-- The task --
Set down all of the entries precisely as they were written.
▼
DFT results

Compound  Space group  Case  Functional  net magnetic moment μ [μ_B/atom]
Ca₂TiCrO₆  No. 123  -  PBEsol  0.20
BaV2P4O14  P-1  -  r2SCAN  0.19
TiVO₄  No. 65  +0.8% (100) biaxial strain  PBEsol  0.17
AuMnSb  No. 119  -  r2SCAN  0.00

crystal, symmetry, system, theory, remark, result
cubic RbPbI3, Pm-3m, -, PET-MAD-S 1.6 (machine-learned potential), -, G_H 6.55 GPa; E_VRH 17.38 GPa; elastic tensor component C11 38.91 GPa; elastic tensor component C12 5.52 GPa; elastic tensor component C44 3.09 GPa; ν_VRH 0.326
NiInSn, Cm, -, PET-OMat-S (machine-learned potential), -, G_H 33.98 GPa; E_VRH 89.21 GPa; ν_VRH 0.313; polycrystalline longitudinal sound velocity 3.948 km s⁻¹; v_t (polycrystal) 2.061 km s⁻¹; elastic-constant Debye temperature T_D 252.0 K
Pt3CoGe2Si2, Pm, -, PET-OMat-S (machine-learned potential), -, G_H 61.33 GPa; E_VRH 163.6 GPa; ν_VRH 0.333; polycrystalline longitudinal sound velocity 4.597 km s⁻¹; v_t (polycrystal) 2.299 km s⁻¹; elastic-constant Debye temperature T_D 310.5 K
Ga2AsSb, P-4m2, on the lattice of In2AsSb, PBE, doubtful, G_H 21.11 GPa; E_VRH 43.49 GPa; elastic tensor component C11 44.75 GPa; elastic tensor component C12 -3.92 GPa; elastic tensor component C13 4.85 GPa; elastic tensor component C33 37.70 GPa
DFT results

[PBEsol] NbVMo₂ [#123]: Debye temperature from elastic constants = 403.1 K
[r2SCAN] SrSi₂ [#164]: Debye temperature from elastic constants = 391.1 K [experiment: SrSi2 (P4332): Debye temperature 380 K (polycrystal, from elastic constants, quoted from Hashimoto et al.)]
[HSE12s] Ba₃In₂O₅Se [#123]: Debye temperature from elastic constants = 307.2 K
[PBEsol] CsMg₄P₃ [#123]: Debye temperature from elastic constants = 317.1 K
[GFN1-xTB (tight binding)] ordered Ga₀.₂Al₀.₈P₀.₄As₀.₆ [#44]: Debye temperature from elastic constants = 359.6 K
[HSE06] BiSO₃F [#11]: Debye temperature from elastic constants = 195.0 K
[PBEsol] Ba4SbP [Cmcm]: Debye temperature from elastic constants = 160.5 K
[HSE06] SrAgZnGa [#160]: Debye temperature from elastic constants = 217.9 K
▲
-- Completed exercise --
DFT results

Compound  Space group  Case  Functional  net magnetic moment μ [μ_B/atom]
Ca₂TiCrO₆  No. 123  -  PBEsol  0.20
BaV2P4O14  P-1  -  r2SCAN  0.19
TiVO₄  No. 65  +0.8% (100) biaxial strain  PBEsol  0.17
AuMnSb  No. 119  -  r2SCAN  0.00

crystal, symmetry, system, theory, remark, result
cubic RbPbI3, Pm-3m, -, PET-MAD-S 1.6 (machine-learned potential), -, G_H 6.55 GPa; E_VRH 17.38 GPa; elastic tensor component C11 38.91 GPa; elastic tensor component C12 5.52 GPa; elastic tensor component C44 3.09 GPa; ν_VRH 0.326
NiInSn, Cm, -, PET-OMat-S (machine-learned potential), -, G_H 33.98 GPa; E_VRH 89.21 GPa; ν_VRH 0.313; polycrystalline longitudinal sound velocity 3.948 km s⁻¹; v_t (polycrystal) 2.061 km s⁻¹; elastic-constant Debye temperature T_D 252.0 K
Pt3CoGe2Si2, Pm, -, PET-OMat-S (machine-learned potential), -, G_H 61.33 GPa; E_VRH 163.6 GPa; ν_VRH 0.333; polycrystalline longitudinal sound velocity 4.597 km s⁻¹; v_t (polycrystal) 2.299 km s⁻¹; elastic-constant Debye temperature T_D 310.5 K
Ga2AsSb, P-4m2, on the lattice of In2AsSb, PBE, doubtful, G_H 21.11 GPa; E_VRH 43.49 GPa; elastic tensor component C11 44.75 GPa; elastic tensor component C12 -3.92 GPa; elastic tensor component C13 4.85 GPa; elastic tensor component C33 37.70 GPa
DFT results

[PBEsol] NbVMo₂ [#123]: Debye temperature from elastic constants = 403.1 K
[r2SCAN] SrSi₂ [#164]: Debye temperature from elastic constants = 391.1 K [experiment: SrSi2 (P4332): Debye temperature 380 K (polycrystal, from elastic constants, quoted from Hashimoto et al.)]
[HSE12s] Ba₃In₂O₅Se [#123]: Debye temperature from elastic constants = 307.2 K
[PBEsol] CsMg₄P₃ [#123]: Debye temperature from elastic constants = 317.1 K
[GFN1-xTB (tight binding)] ordered Ga₀.₂Al₀.₈P₀.₄As₀.₆ [#44]: Debye temperature from elastic constants = 359.6 K
[HSE06] BiSO₃F [#11]: Debye temperature from elastic constants = 195.0 K
[PBEsol] Ba4SbP [Cmcm]: Debye temperature from elastic constants = 160.5 K
[HSE06] SrAgZnGa [#160]: Debye temperature from elastic constants = 217.9 K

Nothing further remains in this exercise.